Because when you step out of the box, you open yourself up to criticism. You place yourself in a position to be wrong.
I talked about this some from an author’s standpoint in this post. There are set “rules” when it comes to writing fiction (or doing anything creative, really). People come to expect certain elements from art. If you go too far outside those lines, there is push back. Criticism. Bad reviews.
People will say you did it wrong.
But there are two sides to every coin, right?
I read a quote once that says there are only twelve basic story ideas, and every new story that’s written is a retelling of one of those. New authors are advised not to strive for a truly original idea, because that will result in paralyzing writer’s block.
That may be true, but there are a million original ways to tell those stories, if you will.
The story of an orphan becoming the chosen one to fight evil isn’t original (Star Wars, anyone?), but twenty years ago, putting him in a wizard school was.
A competition where contestants fight to the death isn’t original (it’s very similar to a Japanese story), but having teenagers do it as an extreme form of reality TV was.

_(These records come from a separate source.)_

{"compound": "clean Si(111)-2×2 with adatoms", "system": "band of the rock of CH3 bonded to Si (mixed with the wag of SiH2 bonded to C and Si; 2 modes per cell) at the reacting site after the step SiH3CH3(g) → SiH2CH3* + H* (at an adatom and the nearest rest atom (bare Si and bare Si)), 1.5 nm² cell", "method": "r2SCAN+rVV10", "remark": "the product may have lower forms", "share of the named motion in the band [%]": 59}
{"compound": "solid Ga2(C8H18As)2(Et)4 (C8H18As has SMILES CC(C)(C)[As-]C(C)(C)C)", "system": "molecular crystal, space group P2/c, 2 formula units per primitive cell, hypothetical packing copied from the In analogue", "method": "PBE0-D4//rev-vdW-DF2", "remark": "the same calculation in rev-vdW-DF2 missed its lab check on differences between like compounds; melting and decomposition are ignored; this method overstates metal-organics' vapor pressures, on average over tenfold", "log10 of the vapor pressure in Pa (25 °C)": -3.1, "log10 of the vapor pressure in Pa (150 °C)": 3.2, "log10 of the vapor pressure in Pa (200 °C)": 4.8, "log10 of the vapor pressure in Pa (250 °C)": 6.0, "sublimation temperature at a vapor pressure of 1 Torr [K]": 395}
{"compound": "CF3⁺ + As(CF3) + 2e⁻ fragmentation channel of gas-phase As(CF3)2 under electron impact", "method": "r2SCAN-D4//ωB97X-D3(BJ)", "remark": "not checked against measurements", "thermochemical threshold energy at 0 K [eV]": 11.49}
{"compound": "threefold-coordinated Si atom bonded to two Si and one O, close to the interface of HfO2/SiO2 on Si(001)", "system": "0.6 Å into the Si from interface 1, the upper (001) face of Si against SiO2, total charge +1, reaction: Si-H + H in a bond of the channel → bare Si + H2", "method": "HISS + transition-state theory with a kT/h prefactor", "remark": "one path at one site in one model; the same calculation in HSE06 missed its lab check", "log10 of the zero-point-corrected reverse rate per second (at 125 °C)": 3.1, "log10 of the zero-point-corrected reverse rate per second (at 400 °C)": 7.3}
{"compound": "gaseous Hf(NMe2)4", "system": "name: tetrakis(dimethylamido)hafnium (TDMAH)", "method": "ωB97M-V//ωB97X-D3(BJ)", "change in the cation's energy on relaxing from the neutral's geometry [eV]": -0.69}
{"compound": "monoclinic gallium oxide", "system": "Ga vacancy, charge +1, spin 1, on the Ga site with 4 O at a mean 1.84 Å, about C1 symmetry, nucleus: Ga with 6 O at 1.90 to 2.12 Å, 1.97 Å from the atom with the most spin", "method": "r2SCAN on HSE06 geometries", "remark": "a lower, rearranged state exists; the state is in doubt", "quadrupole coupling eQVzz/h of ⁶⁹Ga [MHz]": 17.3, "net spin on the atom (in its Voronoi cell) [electrons]": -0.007}
{"compound": "interstitial N at the metastable form of the coincidence interface of Al3Sc(111) with N-terminated wurtzite AlN(000-1)", "system": "one impurity atom per 1.16 nm², near-coincidence match of 4:13 surface cells, in-plane rotation 13.9°, misfit accommodated by straining AlN 3.2% and 3.2%", "method": "RPBE", "remark": "not checked against measurements; an idealized interface, with no sites tried inside the AlN; the clean interface may be only metastable", "segregation energy from an interstitial site in bulk Al3Sc (negative if bound) (most stable site) [eV]": -1.83}
{"compound": "N on O's site in amorphous In-Zn oxide (In:Zn = 2:1)", "system": "at an O site originally bonded to Zn at 1.87 Å, In at 2.04 Å, Zn at 2.05 Å, Fermi level at the conduction band minimum, against ½N2 and ½O2", "method": "HSE06 (relaxed in HSE06)", "remark": "a learned potential made the glass; not checked against measurements, and a related check on crystals missed; one site in one model", "formation energy (charge +1) [eV]": 4.74, "formation energy (charge 0) [eV]": 4.46, "formation energy (charge -1) [eV]": 4.35}
{"compound": "interstitial O at the (113) twin boundary of C54-TiSi2", "system": "2.79 solute atoms per nm², with a the shortest axis and c the longest", "method": "PBEsol + Landauer transport", "remark": "the same calculation in r2SCAN missed its lab check on pure metals' clean boundaries; may not be converged", "specific resistance added to the clean boundary's [fΩ m²]": 0.5, "specific resistance [fΩ m²]": 2.16, "mean electron reflection probability [%]": 56.4, "Landauer conductance per area [×10¹⁵ S/m²]": 0.2616}
{"compound": "amorphous InGaZnO4 (a-InGaZnO4)", "system": "Zn atom (with a share of the trapped electrons; neighbours O at 1.87 and 2.07 Å; H at 2.20 Å; nearest metal Ga at 2.32 Å; 1.87 Å from the defect) at an O vacancy holding one H (charge -1; as H on metal; the missing O was bonded to 1 Ga and 2 Zn; nearest metals Zn at 1.9 Å, Ga at 2.0 Å, Zn at 2.1 Å, Ga at 2.6 Å and Zn at 2.9 Å)", "method": "r2SCAN ΔSCF", "remark": "not checked against measurements; a learned potential made the glass; metals trap two of the electrons, and in HSE06 such forms are almost never as stable as charge +1; includes a lasting rearrangement of the glass; without the cell's charged background, about 0.2 eV higher per unit of positive charge", "core-level Zn 2p binding-energy shift (relative to its element's mean in the defect-free film) [eV]": 0.45}
{"compound": "the gas-phase reaction SiH3(iPr) → SiH4 + propene", "method": "ωB97M-V//PBE0-D3(BJ)", "remark": "not checked against measurements", "activation enthalpy at 298 K (one step) [kJ/mol]": 329.6, "Gibbs energy of activation at 298 K and 1 bar (one step) [kJ/mol]": 331, "Gibbs energy of activation at 500 K and 1 bar (one step) [kJ/mol]": 333, "Gibbs energy of activation at 700 K and 1 bar (one step) [kJ/mol]": 334}
{"compound": "loss of one O atom from adsorbed HCOO to the W(110) surface, leaving HCO* and O*", "method": "RPBE//rev-vdW-DF2", "remark": "the saddle has no imaginary mode on a rigid slab; the saddle is mainly another motion than the bond's breaking", "activation barrier from the adsorbed reactant [eV]": 0.12}
{"compound": "cubic RuTi", "space_group": "Pm-3m", "system": "Co substituting for Ru", "method": "optB86b-vdW on r2SCAN geometries", "remark": "not checked against measurements", "solution energy (against bulk Co and bulk Ru) [eV]": 0.88}
{"compound": "dissociation of an isolated SnBr3I molecule into SnBr2I and Br⁻ upon capture of a free electron", "method": "CCSD(T)//ωB97X-D3(BJ)", "remark": "not checked against measurements", "thermochemical threshold energy at 0 K [eV]": -0.33}
{"compound": "orthorhombic ZrSi2 (zirconium disilicide)", "space_group": "Cmcm", "system": "off-center Zr on Si's site, Si 4c site with nearest-neighbor Si at 2.39 Å", "method": "RPBE + defect scattering theory", "remark": "not checked against measurements", "residual resistivity in the dilute limit (averaged over directions) [μΩ cm per at.%]": 27.3}
{"compound": "a 2-atom Ni cluster on monolayer h-BN", "system": "unreacted with the surface", "method": "r2SCAN+rVV10", "remark": "this method missed its lab check", "energy of the heaped or upright form less the flat-lying form [eV]": -0.19}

A story featuring an immortal vampire isn’t original, but having him sparkle and engage in a codependent relationship with a teenage girl was.
These examples have haters. Loud haters. Readers who told the authors they were wrong to write these stories in those ways. Yet the original storylines were so widely loved and accepted by the majority that they each resulted in movies based on them several times over.
Don’t fear being wrong. In fact, I’ll save you the suspense: if you go outside the box enough to do something creative, even if it isn’t wholly “original”, some people will say you did it wrong. But remember, stories that have the power to cause negative reactions also have the power to cause positive ones. And from what I’ve seen, more people than not appreciate an original story. The safe, middle-of-the-road stories are the ones that languish, because they don’t offer anything to talk about.
So prepare to be wrong, and dare to be original.